Payments and market infrastructure development: Federal Reserve Systems’ FedNow

The world’s first cloud-native, instant payments RTGS was delivered on schedule and looks set to transform US payments

Federal Reserve

The highly complex payments system of the world’s largest economy was transformed in July 2023, when the US Federal Reserve System went live with its FedNow service.

The new, cloud-based real-time gross settlement system will allow some 9,000 banks and payment services providers in the US to facilitate instant payments across the country, based on Fed technology that was developed in-house.

The US has been comparatively slow to adopt instant payments, in part due to its complex and fragmented financial system, says Nick Stanescu, executive vice-president at the Federal Reserve Bank of Boston and chief executive of FedNow. 

Nick Stanescu, FedNow
Nick Stanescu

But FedNow benefits from some ‘second mover’ advantages. “We are the first cloud-native instant payments, real-time gross settlement system in the world,” says Ken Montgomery, first vice-president and chief operating officer at the Federal Reserve Bank of Boston. 

Cloud technology offers the Fed the ability to improve resiliency, scale its footprint, deliver new features for evolving use cases and support 24/7 services, Fed officials say.  

Importantly, the system is designed to never lose a transaction.

“We’re running a distributed system across the United States. Each instance can back one another, so even if our service provider had a failure in the East Coast, we could recover using resources on the West Coast. We have complete redundancy within all the regions, both locally and nationally,” says Montgomery. 

“As ledgers are being updated, as we’re going through different components of logging the transaction, nothing completes until the previous set is completed,” Montgomery adds.

+++

What you should do
According to the FedNow article, in what month and year did the US Federal Reserve System go live with the service?

+++

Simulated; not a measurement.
{"formula": "RbBi(SCN)4", "space_group": "P2_12_12", "property": "dielectric response", "method": {"name": "r²SCAN perturbation theory, at 0 K", "program": "dft", "known_error": "In our tests of r²SCAN on salts of Pb or Bi, without spin–orbit coupling, the static permittivity was typically 17% from the measured one and up to 68% (12 crystals), and no electronic permittivity under 10 was compared with a measurement."}, "notes": ["The indices and the reflectance, at normal incidence, hold well below the gap and above the vibrations, and the polarisability is by Clausius and Mossotti's relation. A single permittivity is a mean over directions, and the single index and the reflectance follow from the mean electronic permittivity. The principal indices are listed lowest first, and the birefringence is their spread.", "Tensors have x along a and y in the plane of a and b, and a Born tensor is that of the atom at its site's listed position, with a row for each direction of the field. An element's sites are numbered in the structure's order.", "The listed frequencies are harmonic, at Γ and transverse, with each degenerate set given once. Stability away from Γ wasn't calculated.", "The static permittivity is for a cell that keeps its shape, so it leaves out any part from a piezoelectric strain.", "The remaining notes are on the crystal's structure and ground state.", "Without spin–orbit coupling, the gap in r²SCAN of a compound of Pb, Bi or Po can be far wider than the real one, as it is in PbTe and Bi₂Te₃.", "With spin–orbit coupling a gap in r²SCAN is usually too narrow, so it needn't be nearer the real one than the gap without."], "caution": "The crystal's structure or ground state is in some doubt; see the notes after the results.", "values": {"static_permittivity": 13.2, "electronic_permittivity": 3.97, "ionic_permittivity": 9.28, "refractive_index": 1.99, "principal_refractive_indices": [1.785, 2.044, 2.132], "birefringence": 0.346, "reflectance_below_the_gap": 0.11, "electronic_polarisability_Å3_per_formula_unit": 34.4, "static_permittivity_tensor": [[14.3, 0, 0], [0, 12.9, 0], [0, 0, 12.6]], "electronic_permittivity_tensor": [[3.19, 0, 0], [0, 4.54, 0], [0, 0, 4.18]], "born_charges_e": [{"site": "Rb", "mean": 1.36, "tensor": [[1.44, -0.05, 0], [-0.09, 1.45, 0], [0, 0, 1.17]]}, {"site": "Bi", "mean": 5.47, "tensor": [[4.42, 0.53, 0], [0.18, 5.75, 0], [0, 0, 6.24]]}, {"site": "C1", "mean": 1.2, "tensor": [[0.69, 0.41, -1.02], [0.86, 0.26, -0.92], [-2.46, -1.25, 2.67]]}, {"site": "C2", "mean": 1.18, "tensor": [[-0.55, 0.87, 0.09], [-0.94, 4.16, 0.37], [0.09, -0.16, -0.06]]}, {"site": "N1", "mean": -1.93, "tensor": [[-1.2, -0.08, 0.38], [-0.12, -1.16, 1.21], [0.89, 1.36, -3.43]]}, {"site": "N2", "mean": -1.87, "tensor": [[-0.88, -1.09, -0.23], [-0.48, -4.1, -0.59], [-0.16, 0.04, -0.64]]}, {"site": "S1", "mean": -0.93, "tensor": [[-0.42, -0.15, -0.32], [-0.33, -0.49, -0.26], [-1.0, -0.2, -1.87]]}, {"site": "S2", "mean": -1.07, "tensor": [[-0.57, -0.73, 0.19], [-0.26, -2.27, 0.05], [0.3, 0.2, -0.37]]}], "infrared_active_frequencies_cm-1": [35, 42, 48, 50, 60, 61, 62, 68, 68, 73, 76, 77, 80, 89, 94, 102, 107, 110, 115, 120, 122, 127, 127, 128, 138, 142, 153, 163, 174, 182, 195, 197, 207, 259, 267, 282, 308, 478, 480, 483, 490, 492, 499, 505, 505, 516, 535, 537, 538, 820, 821, 822, 851, 852, 853, 2008, 2015, 2016, 2048, 2051, 2105], "permittivity_that_each_adds": [0.08, 0.03, 0.0, 0.0, 2.05, 0.4, 0.99, 0.06, 0.01, 0.07, 1.17, 0.05, 0.76, 0.45, 0.15, 1.0, 0.06, 0.0, 0.04, 0.16, 0.04, 0.1, 0.24, 0.03, 0.0, 0.08, 0.0, 0.12, 0.3, 0.12, 0.08, 0.07, 0.11, 0.0, 0.12, 0.01, 0.16, 0.0, 0.0, 0.01, 0.0, 0.0, 0.0, 0.0, 0.0, 0.0, 0.0, 0.01, 0.0, 0.0, 0.0, 0.0, 0.0, 0.0, 0.0, 0.01, 0.01, 0.06, 0.0, 0.07, 0.0], "other_optical_frequencies_cm-1": [30, 51, 66, 89, 93, 109, 122, 147, 167, 192, 260, 312, 481, 498, 513, 538, 823, 853, 2007, 2062], "highest_polar_longitudinal_frequency_cm-1": 2107}, "structure": {"cell": {"a": 7.886, "b": 11.153, "c": 6.583}, "sites": [["Rb", "2a", 0, 0, 0.1547], ["Bi", "2b", 0, 0.5, 0.5347], ["C", "4c", 0.0427, 0.3657, 0.9444], ["C", "4c", 0.196, 0.7562, 0.614], ["N", "4c", 0.1263, 0.4001, 0.8056], ["N", "4c", 0.2161, 0.6516, 0.598], ["S", "4c", 0.0744, 0.6796, 0.1275], ["S", "4c", 0.1645, 0.8987, 0.6387]], "relaxed_in": "r²SCAN", "starting_structure": "a measured one from the Crystallography Open Database"}, "ground_state": {"method": "r²SCAN", "program": "dft", "energy_above_hull_meV_per_atom": 250, "magnetic_order": "none"}, "notes_on_the_results": {"notes": ["Of the 9.28 that the ions add to the mean permittivity, 2.05 comes from the vibration at 60 cm⁻¹ (kinetic energy 38% S, 19% Bi, 16% Rb, 14% N and 12% C), 1.17 from that at 76 cm⁻¹ (80% S) and 1.00 from that at 102 cm⁻¹ (64% S, 13% Bi and 13% N). The polar vibrations' mean frequency, weighted by what each adds and taken over inverse squares, is 77 cm⁻¹.", "The lowest optical vibration's kinetic energy is 49% Bi, 26% Rb and 13% S, and the highest one's 62% C and 38% N.", "The remaining notes are on the crystal's structure and ground state.", "The crystal's relaxation moved far from the starting structure."]}, "run_times": {"this_property": ["r²SCAN DFPT Γ-point phonons, permittivity and Born charges with their ground state (28 atoms, 18 k-points, further k-points of its own for the field's response): 96 s on 16 vCPUs (Intel Xeon).", "r²SCAN DFPT Γ-point phonons with their ground state (28 atoms, 72 k-points): 5.7 min on 16 vCPUs (Intel Xeon).", "Together these used 1.9 vCPU-hours."]}}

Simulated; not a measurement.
{"material": "amorphous Ta₆₇Zr₃₃ oxide", "family": "optical oxide films and glasses", "design": {"base": "Ta", "second": "Zr", "second_percent": 33, "third": null, "third_percent": 0, "fourth": null, "fourth_percent": 0}, "nominal_atomic_percent": {"O": 70.01, "Ta": 20.09, "Zr": 9.9}, "method": "The learned potential PET-MAD-S 1.6 cooled 6 melts of about 100 atoms (starting temperature 4200 to 4500 K) at 93 to 99 K/ps, with its pressure corrected to DFT's, to 45% of their starting temperature, and then to 300 K in a few ps. r²SCAN+rVV10 then relaxed each glass's atoms and volume at 0 K. Springs kept the hot anions from pairing. So fast a quench leaves more disorder than a real glass has, and the composition may really crystallise or unmix. VASP then calculated the cells in r²SCAN+rVV10 at one k-point, without spin. A cell counts as relaxed if no force is over 0.15 eV/Å. A learned potential proposes how the ions follow a strain or a field, and directions in which it slides are pinned. That can leave one cell's modulus a fifth too high. The moduli are Voigt's averages, an upper bound. Neighbours are counted within 1.32 times the cation's usual distance to its three nearest anions, and their means are over the cations. The mean bond length averages each kind of bond's median. The formation energy is from the elements' crystals and molecules, whose runs had their own cutoff and k-meshes, with no correction. The electrons' responses are plain r²SCAN's. The spectrum is of independent electrons on a finer mesh, with the empty bands raised by HSE06's shift. Tauc's line is fitted where α is 30,000 to 200,000 per cm, and no gap is given where it ends well below the cells' lowest transitions. The index is at 633 nm, from ε∞ in a finite field, with that spectrum's dispersion.", "check_against_measurements": {"summary": "Against measurements on dense films and bulk glasses of oxides and oxynitrides, this method's mean error, and its root-mean-square error in a change, were: density 1% low and 5% (45 cases); Young's modulus 18% low and 21% (29 cases); index 1% high and 3% (34 cases); dielectric constant κ 3% low and 37% (76 cases); Tauc gap 13% low and 23% (31 cases, and 1 with no value). Over amorphous materials of all sorts, they were 1% high and 2% for 50 bond lengths, and 1% high and 13% for 53 coordination numbers. No formation energy or thermal conductivity was compared.", "properties": {"density": {"bar": "met", "least_change_taken_as_resolved": "12%"}, "Young's modulus": {"bar": "missed, with an error in a change of 21% (23% among films), against a bar of 11% and 64% for predicting no change", "least_change_taken_as_resolved": "26%"}, "refractive index": {"bar": "missed, with an error in a change of 4.1% among films, against a bar of 3.5% and 19% for predicting no change", "least_change_taken_as_resolved": "7%"}, "dielectric constant κ": {"bar": "missed, with an error in a change of 37% (45% among films), against a bar of 15% and 90% for predicting no change", "least_change_taken_as_resolved": "57%"}, "Tauc gap": {"bar": "missed, with an error in a change of 23%, against a bar of 9% and 39% for predicting no change", "least_change_taken_as_resolved": "26%"}, "mean bond length": {"bar": "missed, with an error in a change of 2.7% among films, against a bar of 2% and 22% for predicting no change", "least_change_taken_as_resolved": "4%"}, "mean coordination number": {"bar": "missed, with an error in a change of 13% (15% among films), against a bar of 10% and 69% for predicting no change", "least_change_taken_as_resolved": "17%"}}}, "known_limit": "In the comparison with measurements, five of nine films with much La or Zr had a calculated κ of 1.6 to 1.8 times the measured one, though two of LaLuO₃ had a third too little. So a rise in κ that comes from adding either may not be real.", "density_g_per_cm3": {"mean": 7.109, "standard_error": 0.077, "cells": 6}, "youngs_modulus_gpa": {"mean": 104.063, "standard_error": 6.502, "cells": 6}, "refractive_index": {"mean": 2.148, "standard_error": 0.005, "cells": 4}, "static_dielectric_constant": {"mean": 20.684, "standard_error": 1.034, "cells": 4}, "tauc_gap_ev": {"mean": 4.813, "standard_error": 0.022, "cells": 4}, "mean_coordination": {"mean": 5.905, "standard_error": 0.062, "cells": 6}, "mean_bond_length_angstrom": {"mean": 2.019, "standard_error": 0.006, "cells": 6}, "formation_energy_ev_per_atom": {"mean": -3.211, "standard_error": 0.006, "cells": 6}, "reuss_lower_bound_on_youngs_modulus_gpa": 91.258, "neighbours": {"O": {"Ta": {"number": 1.644, "median_distance_angstrom": 1.963}, "Zr": {"number": 0.885, "median_distance_angstrom": 2.125}}, "Ta": {"O": {"number": 5.725, "median_distance_angstrom": 1.963}}, "Zr": {"O": {"number": 6.271, "median_distance_angstrom": 2.125}}}, "spectrum": {"note": "Near and below the gap it includes the defect states that so fast a quench leaves.", "photon_energy_ev": [3.8, 4.3, 4.8, 5.3, 5.8, 6.3, 6.8, 7.3, 7.8], "epsilon_2": [0.0, 0.0, 0.02, 0.759, 2.797, 4.774, 5.81, 5.855, 5.5]}, "notes_on_the_results": {"remarks": ["HSE06's highest filled and lowest empty levels at Γ, which may be a defect's, lie 4.80, 4.88, 4.77, 4.91 eV apart in the cells. It puts the six levels on each side of the gap 1.07 eV further apart, on average, than r²SCAN does.", "Tauc's line is fitted to the cells' mean r²SCAN spectrum of independent electrons, raised by that much, where α is 30,000 to 200,000 cm⁻¹. α first reaches 10,000 cm⁻¹ at 5.00 eV and 100,000 cm⁻¹ at 5.40 eV.", "The cells' own indices are 2.155, 2.149, 2.134, 2.154, and those cells' mean density is 7.131 g/cm³."]}, "run_times": ["melt and quench on the learned potential PET-MAD-S 1.6 (with VASP's single points, to correct its pressure), 6 runs (97 to 100 atoms): 3,324 to 7,457 s each on 4 vCPUs (AMD EPYC, Intel Xeon).", "r²SCAN+rVV10 relaxation in VASP, 6 runs (97 to 100 atoms): 479 to 2,809 s each on 16 vCPUs (AMD EPYC, Intel Xeon).", "r²SCAN response to a field in VASP, 4 runs (100 atoms): 1,659 to 3,192 s each on 16 vCPUs (AMD EPYC).", "r²SCAN+rVV10 force constants in VASP, 4 runs (100 atoms): 676 to 943 s each on 16 vCPUs (AMD EPYC).", "r²SCAN+rVV10 elastic constants in VASP, 6 runs (97 to 100 atoms): 937 to 1,542 s each on 16 vCPUs (AMD EPYC, Intel Xeon).", "HSE06 levels in VASP, 4 runs (100 atoms): 219 to 404 s each on 16 vCPUs (AMD EPYC).", "r²SCAN optical spectrum in VASP, 4 runs (100 atoms): 920 to 1,114 s each on 16 vCPUs (AMD EPYC)."]}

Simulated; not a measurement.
{"formula": "KLiReBr6", "space_group": "P-31c", "property": "refractive index and optical absorption", "method": {"name": "r²SCAN+rVV10 by independent particles, moved to HSE06's gap, without excitons, local fields, phonons or spin–orbit coupling", "program": "dft", "known_error": "We have no test on magnets, and in our tests on 54 other crystals with direct gaps over 1.2 eV, it missed the refractive index measured below the gap by 3% on average."}, "notes": ["In a magnet one shift for all transitions is crude, and those within an ion's own shell, which colour many such crystals, are missing. If p, d or f levels of Re form a band edge, spin–orbit coupling mixes them, which can brighten a weak or forbidden transition, though not one that parity forbids.", "Spin–orbit coupling, which is left out, may change the gap and this spectrum.", "The onsets share the error of HSE06's gap. In our one test on a magnet of a 4d or 5d metal HSE06's gap was about 2 eV wider than the measured one, and in 44 magnetic insulators of 3d metals it missed by 0.7 eV on average.", "The remaining notes are on the crystal's structure and ground state.", "Without a U, the gap in r²SCAN+rVV10 of a compound with moments on an open d shell can be several times too narrow.", "With spin–orbit coupling a gap in r²SCAN+rVV10 is usually too narrow, so it needn't be nearer the real one than the gap without.", "The magnetic orders were compared without spin–orbit coupling, which is strong on Re, and can change which is lowest.", "r²SCAN+rVV10 can choose the wrong magnetic order, or give one to a crystal that really has none."], "caution": "Some of these results are doubtful; see the notes after them.", "structure": {"cell": {"a": 6.773, "c": 13.948}, "sites": [["K", "2b", 0, 0, 0], ["Li", "2c", "1/3", "2/3", 0.25], ["Re", "2d", "2/3", "1/3", 0.25], ["Br", "12i", 0.0195, 0.376, 0.6451]], "relaxed_in": "r²SCAN+rVV10", "starting_structure": "a calculated one from the Alexandria database"}, "values": {"refractive_index_at_long_wavelengths": 1.93, "electronic_permittivity": 3.72, "refractive_index_at_589_nm": 2.01, "refractive_index_at_589_nm_by_polarisation": {"across c": 2.03, "along c": 1.99}, "birefringence_at_long_wavelengths": 0.025, "birefringence_at_589_nm": 0.04, "abbe_number": 13, "onset_of_direct_absorption_at_1_per_μm_eV": 2.96, "onset_above_band_gap_eV": 0.1, "onset_of_direct_absorption_at_10_per_μm_eV": 3.1, "direct_absorption_at_589_nm_per_μm": 0, "efficiency_of_an_ideal_solar_cell_0.5_μm_thick_by_direct_absorption_percent": 3.9}, "ground_state": {"method": "r²SCAN+rVV10", "program": "dft", "energy_above_hull_meV_per_atom": 49, "magnetic_order": "antiferromagnetic"}, "notes_on_the_results": {"notes": ["Every transition is moved up by 0.98 eV, which makes the least direct gap 2.89 eV, as in HSE06. The band gap in HSE06 is 2.87 eV, and without phonons nothing is absorbed between the two.", "The transition across r²SCAN+rVV10's least direct gap is forbidden or nearly so: its Kane energy 2|p|²/m is under 0.01 eV. The first transition at that point whose mean Kane energy is 1 eV or more lies 1.03 eV higher.", "The polarisations' onsets lie close together: their spread, from where one reaches 1 per μm to where all do, is 0.02 eV.", "Up to 10 eV, the mean ε₂, smoothed by 0.1 eV, has 6 peaks, of which the lowest in energy and the most prominent are 0.86 at 3.1 eV, 3.8 at 4.4 eV, 3.1 at 5.6 eV and 4.1 at 7.5 eV.", "Sunlight (AM1.5G) offers 2.6 mA/cm² above the band gap of 2.87 eV, of which a film 500 nm thick on a mirror, with no reflection at its front, absorbs 1.6. With only the radiative loss of a perfect absorber with that gap, a film's efficiency would be 3.9%.", "The order of its spins splits polarisations that the given structure makes alike, so the spread of the onsets is unsure, and the birefringence may owe something to that order.", "The remaining notes are on the crystal's structure and ground state.", "The ground state's band edges weren't searched for again with spin–orbit coupling, so its gap with that may be too wide."]}, "run_times": {"this_property": ["HSE06 single point with band energies (36 atoms, 6 k-points, bands at 6 k-points, spin-polarised): 2.2 min on 32 vCPUs (Intel Xeon).", "r²SCAN+rVV10 single point with independent-particle optics (36 atoms, 54 k-points, 350 bands, k·p interpolation between the k-points, spin-polarised): 7.4 min on 16 vCPUs (Intel Xeon).", "r²SCAN+rVV10 single point with independent-particle optics (36 atoms, 54 k-points, 1 k-point for the optics, 88 empty bands, spin-polarised): 2.1 min on 16 vCPUs (Intel Xeon).", "Together these used 3.7 vCPU-hours."]}}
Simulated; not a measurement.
{"formula": "LuFe4Ge2", "space_group": "P4_2/mnm", "property": "magnetocrystalline anisotropy and orbital moments", "method": {"name": "r²SCAN with spin–orbit coupling, by second variation with a local stand-in for r²SCAN's exchange–correlation kernel in the spins' response", "program": "dft", "known_error": "On 20 ferromagnetic metals in our tests, given their measured structures and orders, it had the measured easy direction for 15 and the anisotropy constant within a factor of two for 10, but another order can reverse its sign."}, "notes": ["These values belong to the calculated collinear order, which may well not be the real one, and another order would have others.", "Orbital moments are means over a site's atoms, within atomic spheres, in second variation, and positive where parallel to the atom's spin.", "The finest k-mesh has 2,200 points, with 120 empty bands and a smearing of 0.1 eV.", "The anisotropy is for 0 K, and includes the dipolar energy. We haven't tested the orbital moments against measurements.", "The remaining notes are on the crystal's structure and ground state.", "r²SCAN puts the magnetic metals Cr, Fe and Co too low in energy beside many of their compounds, so one that has been made can seem unstable, most of all where that element is among its competing phases.", "r²SCAN can give a metal moments that are too large, or that the real one lacks, and can choose the wrong order."], "caution": "The crystal's structure or ground state is in some doubt; see the notes after the results.", "structure": {"cell": {"a": 7.677, "c": 3.519}, "sites": [["Lu", "2a", 0, 0, 0], ["Fe", "8i", 0.1536, 0.5777, 0], ["Ge", "4f", 0.2852, 0.2852, 0]], "relaxed_in": "r²SCAN", "starting_structure": "a calculated one from the Materials Project"}, "values": {"anisotropy_constant_MJ_per_m3": -1.11, "anisotropy_energy_meV_per_magnetic_atom": -0.18, "easy_plane_at_right_angles_to": "c", "direction_is_clear_of_the_k_point_error": true, "field_that_turns_it_out_of_the_plane_T": 2.5, "spin_magnetisation_T": 1.1, "orbital_moments_μB": {"spins along c": {"Lu": -0.009, "Fe": 0.058, "Ge": 0.002}, "spins along a": {"Lu": -0.013, "Fe": 0.063, "Ge": 0.001}}}, "measured": ["The measured direction of the moments is in the basal plane, in a canted arrangement, by neutron diffraction (quoted by Ajeesh et al., arXiv:2301.04596, 2023).", "A measured direction is that of the real order, which may not be the calculated one, and can change with temperature."], "ground_state": {"method": "r²SCAN", "program": "dft", "energy_above_hull_meV_per_atom": 58, "magnetic_order": "ferromagnetic"}, "notes_on_the_results": {"notes": ["Spin–orbit coupling is added to the collinear state by second variation. In r²SCAN the spin moments within atomic spheres are Lu −0.14, Fe 2.65, Ge −0.07 μB.", "The spins lie in the plane at right angles to c. Along c they cost 0.180 meV per magnetic atom more, so K = −1.11 MJ/m³, to within about 0.03 from the k-points and their smearing.", "In meV per magnetic atom, the energy along a less that along c is made of −0.207 from spin–orbit coupling in second variation and +0.026 from the dipolar fields of every atom's moment (without a sample's shape). Half the change in each element's spin–orbit energy is Lu −0.013, Fe −0.158, Ge −0.031. That splits what two elements cause together equally between them, and would add up to the first part if second order were exact.", "As a magnet it has no easy axis, and so no magnetic hardness.", "The remaining notes are on the crystal's structure and ground state.", "Another structure of this formula, one from the Materials Project in space group Pnnm, lies 30 meV per atom below the crystal."]}, "run_times": {"this_property": ["r²SCAN single point with force-theorem magnetic anisotropy, 2 runs (14 atoms, 275 k-points, spin-polarised): 53 s and 3.0 min (2,200-point k-mesh for the non-self-consistent bands) on 16 vCPUs (AMD EPYC).", "pymatgen, Ewald sums of magnetic dipoles: 1 s on 4 vCPUs (AMD EPYC).", "Together these used 63 vCPU-minutes."]}}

+++

Exercise solution
July 2023